- **REQUIRED ACTION**:
If a line below contains the string "revPBE", copy it out.

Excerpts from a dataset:

[WC] Sr₂AlTaO₆ (strontium aluminum tantalate) (P4/mmm): theoretical band gap = 0.97 eV
[SCAN] TaP (tantalum phosphide) (P-6m2): theoretical band gap = 0.00 eV; vs observed: TaP (I41md): band gap = 0 eV (metallic, no gap)
[revPBE] BaCaF4 (R-3m): theoretical band gap = 6.45 eV
[PBE+D3(BJ)] tetragonal rutile stannic oxide(100) surface, 4.8 Å thick: theoretical band gap = 1.82 eV; vs observed: bulk SnO2 (P42/mnm): band gap = 3.6 eV (300 K, optical)
[GGA-PBE] Al2InGaSe4, sheet: theoretical band gap = 2.02 eV
[HSE] ordered NaAgSb₂Se₃.₅S₀.₅ (Cm): theoretical band gap = 0.42 eV
[HSE] ZrSnN2Cl2, sheet: theoretical band gap = 2.52 eV
[DFT-LDA] 3C-silicon carbide(110) surface (F-43m), 6.2 Å layer with hydrogen surface passivation: theoretical band gap = 2.37 eV; vs observed: bulk SiC (3C, F-43m): band gap = 2.36 eV (298 K)
[rev-vdW-DF2] CdPSe₃ (R-3): theoretical band gap = 1.05 eV; vs observed: band gap = 2.28 eV (rhombohedral)
[GGA-PBE] GeNiSi (F-43m): theoretical band gap = 0.00 eV
[DFT-LDA] chalcopyrite CuAlSe2 (I-42d), (110) surface, 7.9 Å film: theoretical band gap = 1.35 eV; vs observed: bulk CuAlSe2 (I-42d): band gap = 2.67 eV (direct)
[GGA-PBE] Ga2YInAl2N6 (Cm): theoretical band gap = 1.63 eV
[GLLB-SC] zinc-blende GaSb (F-43m): theoretical band gap = 0.34 eV; vs observed: band gap = 0.72 eV (cubic, 300 K)
[WC] ordered PbSe₀.₅S₀.₅ (P4/mmm): theoretical band gap = 0.26 eV; vs observed: PbSe0.5S0.5 (alloy, Fm-3m): band gap = 0.33 eV (300 K)
[PBE+D3(BJ)] litharge (lead monoxide): theoretical band gap = 1.27 eV; vs observed: band gap = 1.9 eV (tetragonal, indirect)
[AM05] In₆P₂SbAs₃ (Pm): theoretical band gap = 0.00 eV
[PBE0+D3(BJ)] Na₂K₂H₄Se₃S (Cm): theoretical band gap = 4.24 eV
[HSE] Sn₄HfS₁₀ (C2/m): theoretical band gap = 1.57 eV
[WC] ScGa3O6 (R3): theoretical band gap = 3.32 eV
[GGA-PBEsol] Zn₂CaSb₂(11-20) surface (P-3m1), 8.8 Å thick: theoretical band gap = 0.72 eV; vs observed: bulk Zn2CaSb2 (P-3m1): band gap = 0.26 eV (polycrystal, thermal gap from the Seebeck maximum)
[r²SCAN+rVV10] ordered In₀.₅Ga₀.₅Te (P6₃mc), free-standing 2D crystal, number of layers: 2: theoretical band gap = 1.13 eV
[DFT-LDA] PdNiSi2 (P21/m), (010) surface, 6.8 Å film: theoretical band gap = 0.00 eV
[GGA-PBEsol] cubic cesium zirconium iodide(111) surface, 13.3 Å thick: theoretical band gap = 1.80 eV
[HSE06@PBE] BiSb3Se2Te4 (Cm): theoretical band gap = 0.86 eV
[HSE06@PBE] MgGeAs2 (Pna21), (010) surface, 8.4 Å film: theoretical band gap = 1.67 eV
[r²SCAN] α-cesium chloride(110) surface, 11.2 Å thick: theoretical band gap = 5.14 eV; vs observed: bulk CsCl (Pm-3m): band gap = 8.3 eV
[HSE06@PBE] GeSiN₂O (Cm): theoretical band gap = 5.15 eV
[revPBE] Mn₂LaSi₂ (I4/mmm): theoretical band gap = 0.00 eV
[HSE06@PBE] ordered Cd₀.₅Zn₀.₅Se(11-20) surface (R3m), 8.3 Å thick: theoretical band gap = 2.48 eV; vs observed: bulk Cd0.5Zn0.5Se (alloy, F-43m): band gap = 2.1 eV (experimental value quoted from Adachi's 2009 compilation)
[r²SCAN] ordered Sb₂Se₀.₅Te₂.₅(010) surface (C2/m), 8.5 Å thick: theoretical band gap = 0.76 eV
[HSE] ordered GeS₀.₅Te₀.₅(010) surface (Cm), 8.0 Å thick: theoretical band gap = 1.21 eV
[r²SCAN] Al₂CuNi (P4/mmm): theoretical band gap = 0.00 eV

- **SOLUTION FOR THIS TASK**:
[revPBE] BaCaF4 (R-3m): theoretical band gap = 6.45 eV
[revPBE] Mn₂LaSi₂ (I4/mmm): theoretical band gap = 0.00 eV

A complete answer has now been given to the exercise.